Putting My Foot In It

It's a good trick. I often say the unsayable. I often say the foolish. I act in a way that's intentionally going to cause an unusual reaction. I do this because I'm filled with glee regarding the illlogical. I've got this book called "The Man Who Mistook His Wife For A Hat", which is a lovely engimatic title. However, I love referring it it with a bewildering array of silly alternatives. I don't quite know why, but the following make me laugh:
  • The man who did a poo on a dog
  • The man who put jelly in a shoe
  • The man who coughed on a bus
  • The man who kept beetles in his fridge
  • The octopus who knitted a dolly
I could go on...

Anyway, the good thing about deliberately being outspoken is that you get to spot the emperor's new clothes.
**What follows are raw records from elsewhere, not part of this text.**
Calculations on the C_{Si}–O_{i} center in β-silicon nitride (charge -1, spin 1/2, about C1 symmetry, nucleus: N with 3 Si at 1.74 Å, 2.77 Å from the atom with the most spin) with HSE06 (remark: this charge is never the stable one) yield an isotropic part of the nitrogen-14 hyperfine tensor of 4.45 MHz, a nitrogen-14 anisotropic hyperfine parameter (A∥ − a)/2 of 3.08 MHz, a CQ(¹⁴N) of -2.07 MHz, an asymmetry of the EFG tensor of 0.12, a Voronoi atomic spin population ρ of 0.051 electrons and a spin-up minus spin-down s occupation in the atom's PAW sphere of 0.002 electrons. Calculations on N_{i} in wurtzite gallium(III) nitride in P63mc (charge 0, spin 1/2, about Cs symmetry, nucleus: N with 1 N at 1.34 Å and 2 Ga at 1.89 Å, part of the defect, 1.34 Å from the atom with the most spin) with HSE06 yield an isotropic part of the nitrogen-14 hyperfine tensor of 2.81 MHz, a nitrogen-14 anisotropic hyperfine parameter (A∥ − a)/2 of 12.0 MHz, a CQ(¹⁴N) of -5.24 MHz, an asymmetry of the EFG tensor of 0.33, a Voronoi atomic spin population ρ of 0.199 electrons and a spin-up minus spin-down s occupation in the atom's PAW sphere of 0.003 electrons.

Calculated properties

Formula & Space group & System & Theory & E(0/-) - E_VBM [eV] & E_CBM - E(0/-) [eV] \\
\hline
4H-silicon carbide & P6₃mc & (As_Si + V_C) complex & DFT-HSE06 & 2.40 & 0.74 \\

- melt-quenched TiN film of about 5 Å thickness between two fcc Ir(111) crystals, lowest-energy of 3 small models, layers bottom-up, close-packed directions parallel, leads aligned: r2SCAN (remark: a learned potential made the glass; the film has reacted with the leads) electrons lost per unit area by the lower Ir (Bader analysis, negative if gained) -4.0 e/nm², net sheet charge density of the TiN (Bader partitioning) 6.9 e/nm², σ_Bader(Ir, top) -2.9 e/nm²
## diamond cubic silicon [Fd3̄m, no. 227], lattice vacancy complexed with F in an interstitial position, charge -1, spin 1, about C3v symmetry, nucleus: Si with 3 Si at 2.33 to 2.36 Å, with the most spin, mean of 3 alike
DFT-HSE06 results
remark: the isotropic part lacks core polarization
isotropic ²⁹Si hyperfine coupling a: -237 MHz
axial ²⁹Si hyperfine coupling b (A∥ = a + 2b): -19.5 MHz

With PBEsol, we obtain for Sr2RuAlO6 in Fm-3m (remark: not the ground state) a DOS within ~0.2 eV of EF of 0.332 states/eV per atom, a spin polarization around the Fermi energy of 10.10 % and a largest on-site spin moment of 1.299 μ_B. With PBEsol, we obtain for BaAuZn2 in R-3m a B0 of 52 GPa. With LDA, we obtain for LaZnAuAg in R3m an average volume per atom of 20.9 Å3/atom. Calculations on MgCd2ZnSO3 in Pm with r2SCAN yield a ΔEf of -1.54 eV/atom.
Formula & Space group & Functional & Density of states within about 0.2 eV of the Fermi level [states/eV per atom] & Mean Fermi velocity [10⁵ m/s] \\
\hline
InSnSb & I4mm & SCAN+rVV10 & 0.508 & 10.64 \\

{"formula": "SrAg4Bi2", "sg": "R-3m, #166", "xc": "SevenNet-l3i5 (machine-learned potential)", "lowest ω_opt(Γ) (< 0 if imaginary) [cm-1]": 15.11}
{"formula": "Pb2SnTiO6", "sg": "Pmm2, #25", "xc": "SevenNet-l3i5 (machine-learned potential)", "lowest ω_opt(Γ) (< 0 if imaginary) [cm-1]": 43.37}
{"formula": "MgZnO2", "sg": "P3m1", "case": "-3% biaxial strain in the (10-10) plane, other dimensions held", "xc": "r²SCAN", "lowest ω_opt(Γ) (< 0 if imaginary) [cm-1]": 89.39, "average high-frequency dielectric constant": 3.659, "n_avg (long-wavelength limit, mean over directions)": 1.913}
{"formula": "Co2Au", "sg": "I4/mmm, #139", "xc": "SevenNet-0 (machine-learned potential)", "lowest ω_opt(Γ) (< 0 if imaginary) [cm-1]": 82.24}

There's a quote from Bill Hicks, I believe, which is a favourite of mine, and I don't quote Bill Hicks very often - "Once you start spotting some bullshit, you start spotting it all". This is interesting to me. I am relatively credulous, but I'm also a kidder - a joker - and you can't kid a kidder. So I'm getting better at spotting the game, the racket, or whatnot, and either ignoring it, or gaming it.

I like that.

However, sometimes one can get wrong-footed. Sometimes this is a metaphor.

On Friday I did a gig in Rawtenstall at a music venue. I was the opening act. I wasn't quite getting much response from the audience, so I picked on a guy in the front row who had a beard and tried to do this gag:

I've done it before. It was spontaneous once. It's not something I use very often. I did a reasonable job of it... but... the audience were not ready for reacting to it... and on leaping back to my start position, I went through the stage.
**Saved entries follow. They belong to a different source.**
Computed values

| Formula | Symmetry | Case | Theory | Remark | Result |
|---|---|---|---|---|---|
| tetragonal Ca₈NbMo₇O₃₂ | P-4 | - | r2SCAN+U | the magnetic order is undecided | maximum local magnetic moment 0.14 Bohr magnetons; volume magnetization μ0M 0.02 T; modulus of the electron spin polarization P(EF) 100 % |
| orthorhombic WCo₂Ru | Cmcm | neutral Co vacancy | r2SCAN meta-GGA | - | total magnetic moment change ΔM upon vacancy formation 1.81 Bohr magnetons |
compound; space group; system; method; density of states within about 0.4 eV of the Fermi level [states/eV per atom]
CGe7Si8; Pm, monoclinic; Al substitutional on Si (Al_Si) (site 3 of 8), on 1 of 16 sublattice sites; LDA; 0.146
C3N5Ta3W5; Pm, monoclinic; -; HSE06; 0.335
Simulation summary

tellurobismuthite (Bi2Te3)
functional: r2SCAN, Reuss's bound, as under hydrostatic pressure
bulk modulus K: 13 GPa
observed: bulk modulus 28.1 GPa (powder, equation-of-state fit below 3.2 GPa)

monoclinic MnB4 [P21/c]
functional: BEEF-vdW
bulk modulus K: 271 GPa
observed: bulk modulus 254 GPa (monoclinic, Peierls-distorted, synchrotron powder X-ray diffraction in diamond anvil cell)

chalcopyrite GaCuTe2
functional: DFT (LDA)
bulk modulus K: 62 GPa
observed: bulk modulus 44 GPa (chalcopyrite)

Mg10Si3O14(OH)4 [Pnn2]
functional: PBE+D3
bulk modulus K: 145 GPa
observed: Mg10Si3O14(OH)4 (superhydrous phase B, Pnnm): bulk modulus 132 GPa (isothermal, P-V-T fit with K' fixed at 5.8, Au pressure scale, in situ X-ray diffraction)

orthorhombic NiSi [Pnma]
functional: RPBE
bulk modulus K: 157 GPa
observed: bulk modulus 165 GPa (powder, 300 K, synchrotron X-ray diffraction in a diamond anvil cell)

rock-salt AgBr [Fm-3m]
functional: vdW-DF2
bulk modulus K: 34 GPa
observed: bulk modulus 40.8 GPa (single crystal, 298 K, from single-crystal elastic constants)

gamma′-AlNi3
functional: vdW-DF-cx
bulk modulus K: 199 GPa
observed: bulk modulus 170 GPa

bütschliite K2CaC2O6
functional: vdW-DF-cx, Reuss's bound, as under hydrostatic pressure
bulk modulus K: 43 GPa
observed: bulk modulus 48.8 GPa (single crystal, 298 K, single-crystal synchrotron XRD in helium to 6 GPa)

DFT (r2SCAN) predicts that Cu on Ta's site in B-Ta2O5 [C2/c] (remark: the spin is unsure) has a local moment on the Cu atom (charge +1, in its PAW sphere) of -0.08 μB, a local moment on the Cu atom (charge -2, in its PAW sphere) of 1.01 μB and a local moment on the Cu atom (charge -3, in its PAW sphere) of 0.71 μB.
DFT (r2SCAN) gives a Cu atom occupying a Ga lattice site (Cu_Ga) in corundum-type gallia (remark: the spin is unsure) a local moment on the Cu atom (charge 0, in its PAW sphere) of 0.96 μB and a local moment on the Cu atom (charge -1, in its PAW sphere) of 0.69 μB.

"It's just a stage you're going through" is a classic line used by comedians when someone cuts across the stage. I got to use it on myself in a weird subversion of the cliche. The stage didn't quite give way, it was carpeted and the wood under a square section of carpet, about 2 feet on each side, was no longer there. I had to somehow work around the hole. In the end I put the microphone in it... It was silly.

The last act, Steve Royle, an excellent comedian when it comes to physicality, did about 5 minutes of mime surrounding the hole, and various tricks of appearing to sink into the hole, or go up and down in lifts, escalators etc. I felt like my initial embarrassment was set up well for his later messing about opportunities.

It wasn't entirely my fault. Apparently, the venue had had "Fat Elvis" the Elvis impersonator, and he'd weakened the stage. They have these cover bands, including, at the end of the month, "Guns or Roses", the Guns 'n' Roses tribute act, which sounds like an American deciding what to buy his girlfriend as a gift. Get it wrong and you get the valentine's day massacre. Whe the compere explained that the hole was "Fat Elvis's fault", the audience looked at me as though I'd just been nicknamed. Cheeky!

So I went through the floor. Worse things happen at sea, especially on icebergs.


Blogger Billiam said...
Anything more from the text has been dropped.